A common reason for a poor fit is a mismatch between your model and the experimental data you have provided. The source of this mismatch may be either the model or the data. Check basic items such as:
- you have entered the correct data for each set of scenario inputs / experiments and have not mixed up your scenarios and data
- your data make sense in the context of the scenario inputs; e.g. the data do not indicate 1 kg of filtrate when there was only 10 g of mother liquor (or vice versa)
- your model contains the correct types of phases and rates to describe your system (e.g. liquids, solids, feed, mass transfer, etc).

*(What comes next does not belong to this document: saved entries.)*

First-principles data

Compound & Symmetry & System & Theory & Remark & Result \\
\hline
gas-phase dissociative ionization e⁻ + Ge(OH)(OiPr) → Ge(OH)⁺ + OiPr + 2 e⁻ & - & - & ωB97M-V//ωB97X-D3(BJ) & not checked against measurements & thermochemical threshold E$_{th}$(0 K) 10.80 eV \\
gas-phase dissociative electron attachment e⁻ + Mo(O)Me → MoO + CH3⁻ & - & - & r²SCAN-D4//ωB97X-D3(BJ) & not checked against measurements & thermochemical threshold E$_{th}$(0 K) 2.83 eV \\
ZnInGaO$_{4}$ & R3m, no. 160 & Er replacing Zn & HSE06 + a hydrogenic model with r²SCAN's band mass & the host's gap may be too narrow; this method missed its lab check; 4f levels left out & E(+1/0) - E$_{VBM}$ 3.01 eV; E$_{CBM}$ - E(+1/0) 0.03 eV \\
bare buckled-dimer Ge(100)-p(2×2) vs a-SiO$_{2}$ (4.1 OH/nm²) & - & initial uptake of BCl3 with no inhibitor, 10 Pa precursor partial pressure & transition-state theory on optB88-vdW//r²SCAN+rVV10 (no better than guessing on published processes) & r2SCAN+rVV10 missed its lab check on sticking probabilities; first steps on ideal surfaces, not a film's selectivity; one patch of a glass that a learned potential made; the limits are for a further step that takes 1 s or no time; the slab has a lower form; this approach missed its lab check on selectivity; uptake on bare Ge may be too low & lower limit of the log10 uptake rate ratio (bare Ge/SiO$_{2}$) at 400 °C -6.2; lower limit of the log10 uptake rate ratio (bare Ge/SiO$_{2}$) at 500 °C -6.9; lower limit of the log10 uptake rate ratio (bare Ge/SiO$_{2}$) at 600 °C -7.4; upper limit on the base-10 logarithm of the ratio of precursor uptake rates on bare germanium versus SiO$_{2}$ at 400 °C 0.8; upper limit on the base-10 logarithm of the ratio of precursor uptake rates on bare germanium versus SiO$_{2}$ at 500 °C 1.2; upper limit on the base-10 logarithm of the ratio of precursor uptake rates on bare germanium versus SiO$_{2}$ at 600 °C 1.5 \\
hydroxylated monoclinic ZrO$_{2}$($\bar{1}$11) with 4.5 bridging OH nm⁻² & - & reaction C6H11O* + H2 → C6H12O + H* at a full inhibitor layer of 3-hexyne (bound by hexyne + H* → C6H11*; 3.0 per nm²), at a gas pressure of 10 Pa, in a 1.33 nm² simulation cell & transition-state theory on HSE06-D3(BJ)//r²SCAN+rVV10 & r2SCAN+rVV10 missed its lab check on layers' densities and losses & E$_{a}$ for desorption of the gaseous product (Arrhenius, 250 °C) 0.91 eV; log10 k in s⁻¹ for the product desorption step at 250 °C 10.5 \\
CNH* dissociation into NH* and C* on the N/Ti-terminated TiN(100) surface & - & - & optB88-vdW//rev-vdW-DF2 & not checked against measurements & reaction energy for separately adsorbed reactants and products 0.89 eV \\
Ga-N bond breaking by HF(aq) in GaN modeled as a Ga(OH)$_{2}$(H$_{2}$O)-NHGa(OH)$_{2}$(H$_{2}$O) cluster & - & explicit solvation by 3 further H2O, 1 mol dm⁻³ etchant, mechanism in which the metal first coordinates the new ligand & ωB97M-V/SMD//B3LYP-D4 & this method missed its lab check; includes the metal's uptake of water; the metal may hold too few waters; forms with a further bridge, which can be much lower, were left out & G$_{rel}$ of the reactant complex (RC) at 25 °C, with the infinitely separated reactants set to zero -10.6 kJ mol⁻¹; relative Gibbs energy of TS1 (Ga-F bond forming and H transfer, 25 °C, separated reactants taken as zero) 13.8 kJ mol⁻¹; G(intermediate) − G(separated reactants) at 25 °C (bond intact, new non-aqua ligand on the metal) -29.1 kJ mol⁻¹; Gibbs energy at 25 °C of the second transition state, where the gallium–nitrogen bond breaks, referenced to infinitely separated reactants 24.0 kJ mol⁻¹; relative Gibbs energy of the post-reaction complex (25 °C, separated reactants as zero) -39.5 kJ mol⁻¹ \\
reaction Al(N(CH3)2)* → Al* + N(CH3)2* on Al/Ni-terminated NiAl(110) precovered with 6.4 O per nm² & - & surface cell area 0.94 nm² & optB88-vdW//rev-vdW-DF2 & this method puts whole depositions too far uphill; the search may have missed a lower arrangement of the layer & reaction energy for separately adsorbed reactants and products 0.69 eV \\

Beyond these basic aspects, the quality of your fit can be assessed in many ways. Two of the most common and useful are:
Visual inspection: The default Data versus Model view in Fitting will help your eye to judge whether there is good correspondence between model and reality. Even better, running the model with the updated parameter values in Simulator gives a good indication of the quality of the fit (i.e. do the lines go near/ through the datapoints). This is an important first check of the fit, and shows any obvious problems (e.g. flat profiles of species etc., which can occur at a local or 'false' minimum).
Review the Fitting results tab and Fitting Report: Even if the fit looks good visually, it is advisable to check the numbers in the Fitting results display and the Fitting Report. In particular:
Check for large confidence intervals on parameters. This means a wide range of parameter values can fit the data reasonably well and there is no 'sharp minimum'. Large confidence intervals can imply:
- Too many parameters are being fitted (many combinations of parameter values give an equally good fit). If this is the case, some values in the correlation matrix will probably be near 1 (or near -1). The correlation matrix will indicate which pairs of parameters are correlated, and it may help to introduce different parameters to be fitted (e.g. try creating a new parameter that is the ratio of two correlated parameters).
- Problems with the data (e.g. several outliers are distorting the fit). The confidence intervals are based on the assumption that the residuals are normally distributed. If this is not the case, e.g. if several outlier data points are included), the confidence intervals will be inaccurate (too wide). Identify possible outlier points, de-select the outliers and re-fit.
- Incomplete reaction mechanism or process description. If the reaction scheme (or other rate processes you have included) does not adequately describe the data (e.g. trying to fit a first order reaction when the actual reaction is second order), it is possible that significant mechanisms or phenomena have been left out of the model or lumped together. This can often be seen by viewing the residuals (using the data analysis functions) in Simulator. If the residuals show a systematic trend (i.e. not randomly spread around the time axis) then it is likely that the parameter list (e.g. reaction mechanism, or other set of rate processes on the Process sheet) is incomplete.
Check the user-defined or assumed errors on the individual datapoints, as reported in the fitting report. Compare these to the measured values of responses and judge whether they are reasonable.
- If you have supplied the errors, are they too large or too small? Should they be relative or absolute? Each of these possibilities affects the calculation of chi-squared and the reported Goodness of Fit statistic.
- If you have used Weighted or Unweighted SSQ, the error values give a rough indication of the likely predictive accuracy of your model. Is this level of accuracy tight enough?